The reason for the book is so naive tourists know exactly where to stop along the highway to find all of the picturesque waterfalls, hidden beaches, and primo sites.
And I will agree, it was a must have.

This was Husband’s favorite flower. They are high up in trees and set the mountains ablaze with their beautiful orange color.

Thanks to the book we discovered a mostly-unknown stop off a side road of the highway. The dirt road takes you to a small (and I mean small), but gorgeous little town called Nahiku. We made it our lunch spot for the day.
We watched wave after wave crash on the rocks, lunched on sandwiches, and squealed (okay, really just I squealed) with excitement when I realized there were little black crabs all over the rocks riding out the waves.

Our fishy lunch guest.

No matter how many times I tried the pictures came out blurry when I tried to use the timer.
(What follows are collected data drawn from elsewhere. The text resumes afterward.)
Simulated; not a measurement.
{"formula": "Zr4Cu3As8", "space_group": "P-4m2", "property": "plasma frequency and Fermi velocity", "method": {"name": "r²SCAN", "program": "The DFT code and BoltzTraP2 26.3.1", "known_error": "In our tests on 28 metals, its plasma frequencies missed the measured ones by 13% in the median and were mostly too high, most of all in the magnets Fe and FeSn, at 1.7 and 2.6 times the measured."}, "notes": ["BoltzTraP2 interpolated the bands from 100 irreducible k-points. The sums over the Fermi surface are at 300 K, without spin–orbit coupling. The plasma frequency is Drude's, unscreened. All electrons are taken to have one mean free path λ, which isn't calculated. Correlations that make electrons heavier are left out."], "values": {"plasma_frequency_eV": 4.26, "rms_fermi_velocity_1e5_m_per_s": 6.17, "resistivity_times_mean_free_path_1e-16_ohm_m2": 18.4, "lowest_plasma_frequency_eV": 1.67, "highest_plasma_frequency_eV": 5.08, "resistivity_times_mean_free_path_along_best_axis_1e-16_ohm_m2": 13.0, "resistivity_times_mean_free_path_along_worst_axis_1e-16_ohm_m2": 114}, "structure": {"cell": {"a": 3.77, "c": 18.681}, "sites": [["Zr", "2g", 0, 0.5, 0.1426], ["Zr", "2g", 0, 0.5, 0.6307], ["Cu", "1a", 0, 0, 0], ["Cu", "1b", 0.5, 0.5, 0], ["Cu", "1c", 0.5, 0.5, 0.5], ["As", "2e", 0, 0, 0.2555], ["As", "2f", 0.5, 0.5, 0.2549], ["As", "2g", 0, 0.5, 0.4211], ["As", "2g", 0, 0.5, 0.9112]], "relaxed_in": "r²SCAN", "starting_structure": "a calculated one, made by putting other elements into a structure from the Materials Project or the Crystallography Open Database and relaxing it with the learned potential PET-OMat"}, "ground_state": {"method": "r²SCAN", "program": "dft", "energy_above_hull_meV_per_atom": 32, "magnetic_order": "none"}, "notes_on_the_results": {"notes": ["The plasma frequency is 5.08 eV in the ab plane and 1.67 along c, with a root mean square of 4.26. On their own k-mesh, these sums have 0.32 states per eV and atom at the Fermi level.", "The resistivity times λ is 13.0 × 10⁻¹⁶ Ω m² in the ab plane and 114 along c, with a harmonic mean of 18.4."]}, "run_times": {"this_property": ["r²SCAN single point with band energies, 3 runs (15 atoms, 256 k-points): from 16 s (bands at 44 k-points) to 56 s (bands at 320 k-points) on 16 vCPUs, summing to 95 s.", "BoltzTraP2, band interpolation and Boltzmann transport, 2 runs (15 atoms): 5 s (5 bands, 44 irreducible k-points) and 5 s (6 bands, 100 irreducible k-points) on 4 vCPUs (Intel Xeon).", "Together these used 26 vCPU-minutes."]}}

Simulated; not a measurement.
{"formula": "Cs2UO2Cl4", "space_group": "C2/m", "property": "spin–orbit splittings at the band edges", "method": {"name": "r²SCAN with spin–orbit coupling", "program": "dft", "known_error": "In our tests on 11 semiconductors with no atom heavier than tellurium, r²SCAN's split-off energies were typically 5% under the measured ones (in Carrier and Wei, arXiv:cond-mat/0403409), while its gaps are usually too narrow, and its spin splittings have had only one test against measurement (Sakano et al., arXiv:1205.3005)."}, "notes": ["The bands, and so the gap, were made self-consistent with spin–orbit coupling, with no atom moved.", "The crystal has an inversion, which with time reversal keeps every level twofold, so no band's spins are split.", "Coordinates of k are in the reciprocal axes of the conventional cell.", "The remaining notes are on the crystal's structure and ground state.", "Where empty 5f levels set the gap, that in r²SCAN+rVV10 can be far narrower than a hybrid functional's, and we haven't tested it against measurement.", "With spin–orbit coupling a gap in r²SCAN+rVV10 is usually too narrow, so it needn't be nearer the real one than the gap without."], "values": {"r²SCAN_gap_without_the_coupling_eV": 2.56, "r²SCAN_gap_with_the_coupling_eV": 2.31, "valence_top_at": "near k = (0, 0.33, 0)", "conduction_bottom_at": "zone-boundary point k = (0.5, 0.5, 0)", "valence_spin_splitting_meV": 0, "valence_spin_splitting_coefficient_α_eV_Å": 0, "conduction_spin_splitting_meV": 0, "conduction_spin_splitting_coefficient_α_eV_Å": 0}, "structure": {"cell": {"a": 11.818, "b": 7.581, "c": 5.805, "beta": 101.41}, "sites": [["Cs", "4i", 0.3331, 0, 0.6756], ["U", "2a", 0, 0, 0], ["O", "4i", 0.1206, 0, 0.2394], ["Cl", "8j", 0.1009, 0.2543, 0.7945]], "relaxed_in": "r²SCAN+rVV10", "starting_structure": "a measured one from the Crystallography Open Database"}, "ground_state": {"method": "r²SCAN+rVV10", "program": "dft", "energy_above_hull_meV_per_atom": 0, "magnetic_order": "none"}, "notes_on_the_results": {"notes": ["Without the coupling, neither edge is a threefold level that lies clear of the other bands, so no split-off energy is given."]}, "run_times": {"this_property": ["r²SCAN single point, 2 runs (9 atoms): 7 s (36 k-points) and 21 s (180 k-points) on 4 vCPUs (AMD EPYC).", "r²SCAN single point with band energies, 2 runs (9 atoms, 36 k-points): 22 s (bands at 84 k-points) and 27 s (bands at 26 k-points) on 4 vCPUs.", "r²SCAN+SOC single point with band energies (9 atoms, 36 k-points, with a search for the band edges over many further k-points): 1.8 min on 16 vCPUs (AMD EPYC).", "Together these used 33 vCPU-minutes."]}}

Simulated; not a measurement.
{"formula": "C6H22N4OS3Sn", "space_group": "P-1", "property": "Bader charges", "method": {"name": "r²SCAN+rVV10, with Bader's analysis of the density", "program": "our DFT code", "known_error": "In our tests on over 100 crystals, our DFT code's and VASP's mean charges of an element differed by 0.01 e in the median, and by about 0.3 e at most, in perchlorates, where our DFT code's match a calculation with all the electrons."}, "notes": ["Sites are numbered by element in the order of the structure's list, and are given only where an element's atoms differ by 0.05 e or more.", "A Bader charge is not an oxidation state: in a salt it's usually smaller, and in an alloy it also counts how the atoms share the space.", "Our own script averages the atoms' charges, and gives any maximum of the density on a bond between two like atoms of a non-metal or metalloid to those atoms.", "The values leave out spin–orbit coupling.", "The remaining notes are on the crystal's structure and ground state.", "In a crystal of molecules, the gap in r²SCAN+rVV10 was typically 35 to 45% narrower than by G₀W₀ in our tests."], "values": {"mean_charges_e": {"N": -1.14, "H": 0.24, "Sn": 1.57, "C": 0.33, "O": -1.23, "S": -1.0}, "charges_of_unlike_sites_e": {"N1": -1.15, "N2": -1.16, "N3": -1.09, "N4": -1.13, "H1": 0.47, "H2": 0.47, "H3": 0.46, "H4": 0.03, "H5": 0.05, "H6": 0.46, "H7": 0.47, "H8": 0.09, "H9": 0.07, "H10": 0.02, "H11": 0.51, "H12": 0.04, "H13": 0.05, "H14": 0.03, "H15": 0.58, "H16": 0.03, "H17": 0.39, "H18": -0.01, "H19": 0.58, "H20": 0.38, "H21": 0.04, "H22": -0.01, "C1": 0.29, "C2": 0.29, "C3": 0.36, "C4": 0.35, "C5": 0.35, "C6": 0.35, "S1": -1.03, "S2": -1.0, "S3": -0.97}, "mean_basin_volumes_Å3": {"N": 12.8, "H": 4.9, "Sn": 18.0, "C": 7.6, "O": 22.1, "S": 34.5}}, "structure": {"cell": {"a": 7.637, "b": 9.603, "c": 10.702, "alpha": 90.39, "beta": 75.17, "gamma": 68.94}, "sites": [["N", "2i", 0.0072, 0.0379, 0.2029], ["N", "2i", 0.1085, 0.4642, 0.1786], ["N", "2i", 0.2031, 0.6416, 0.6902], ["N", "2i", 0.4134, 0.5668, 0.1503], ["H", "2i", 0.0076, 0.1212, 0.1417], ["H", "2i", 0.0011, 0.949, 0.1498], ["H", "2i", 0.0168, 0.5595, 0.1491], ["H", "2i", 0.0388, 0.7862, 0.5826], ["H", "2i", 0.0618, 0.5599, 0.3653], ["H", "2i", 0.1102, 0.3717, 0.1287], ["H", "2i", 0.1377, -0.0009, 0.2291], ["H", "2i", 0.1445, 0.3613, 0.3476], ["H", "2i", 0.1414, 0.9981, 0.6141], ["H", "2i", 0.2155, 0.5056, 0.5276], ["H", "2i", 0.2465, 0.4748, 0.1538], ["H", "2i", 0.253, 0.4135, 0.6639], ["H", "2i", 0.2929, 0.8942, 0.7073], ["H", "2i", 0.2928, 0.7385, 0.5183], ["H", "2i", 0.3424, 0.1065, 0.4325], ["H", "2i", 0.3063, 0.6018, 0.9177], ["H", "2i", 0.3469, 0.6565, 0.2205], ["H", "2i", 0.3083, 0.4375, 0.8424], ["H", "2i", 0.3892, 0.1719, 0.5463], ["H", "2i", 0.4222, 0.6158, 0.0661], ["H", "2i", 0.4512, 0.6744, 0.7155], ["H", "2i", 0.5035, 0.5007, 0.6296], ["Sn", "2i", 0.41, 0.0975, 0.8859], ["C", "2i", 0.0456, 0.4637, 0.3216], ["C", "2i", 0.1609, 0.9091, 0.6782], ["C", "2i", 0.1662, 0.5188, 0.6343], ["C", "2i", 0.1744, 0.7656, 0.6096], ["C", "2i", 0.3974, 0.5839, 0.7112], ["C", "2i", 0.3891, 0.5127, 0.8376], ["O", "2i", 0.3093, 0.2, 0.486], ["S", "2i", 0.0702, 0.2284, 0.9419], ["S", "2i", 0.3906, 0.8898, 0.3169], ["S", "2i", 0.4671, 0.8386, 0.9384]], "relaxed_in": "r²SCAN+rVV10", "starting_structure": "a measured one from the Crystallography Open Database"}, "ground_state": {"method": "r²SCAN+rVV10", "program": "our DFT code", "energy_above_hull_meV_per_atom": 76, "magnetic_order": "none"}, "run_times": {"this_property": ["Our DFT code, r²SCAN+rVV10 single point with Bader charges (74 atoms, 60 k-points): 62 s on 16 vCPUs (Intel Xeon)."]}}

After leaving Nahiku we made it to Hana. There really isn’t a lot to Hana itself. The drive and experience is really more about all of the sites leading to it and around it.
Like the Black Sand Beach.
The sound of the lava rocks rattling over each other as the waves went out was beautiful.

And hidden red sand beaches.

For many, the ultimate goal of the drive is getting to the Seven Sacred Pools. According to the book there aren’t seven pools, and they aren’t sacred, but regardless the view was nothing short of spectacular.

We swam up to this waterfall, and found a rock just barely too slippery to stand on and looked at each other, then looked out at the water flowing down into the ocean, and said, “Well, here we are! This is what we wanted to do, and now we’re doing it. This is awesome!!”

Someone had told us not to fool with going there. That it was crowded and overrated. I would say it is them who are the fools. We had that entire pool and waterfall to ourselves for a little while, and even if we hadn’t, I wouldn’t have missed such a beautiful place for anything in the world. It is what I imagine heaven to look like 🙂
The road back from Hana is not as pleasant. All of those adorable little one lane bridges, and the leisurely 15 mph speed limit is no longer endearing. Especially not when you are trying to make it to the famous Mama’s Fish House for dinner, early, because they were no longer taking reservations at 8 that morning.
We got to Mama’s only to be told they weren’t taking any more walk-ins. Disappointed we drove the hour back to Lahaina, and enjoyed a beautiful sunset.

We went to the Front St. area and had dinner at Kimo as a plan B.
There are shirts around Maui saying, “I survived the Road to Hana.” Pulling into our hotel that night, thoroughly exhausted we totally understood why.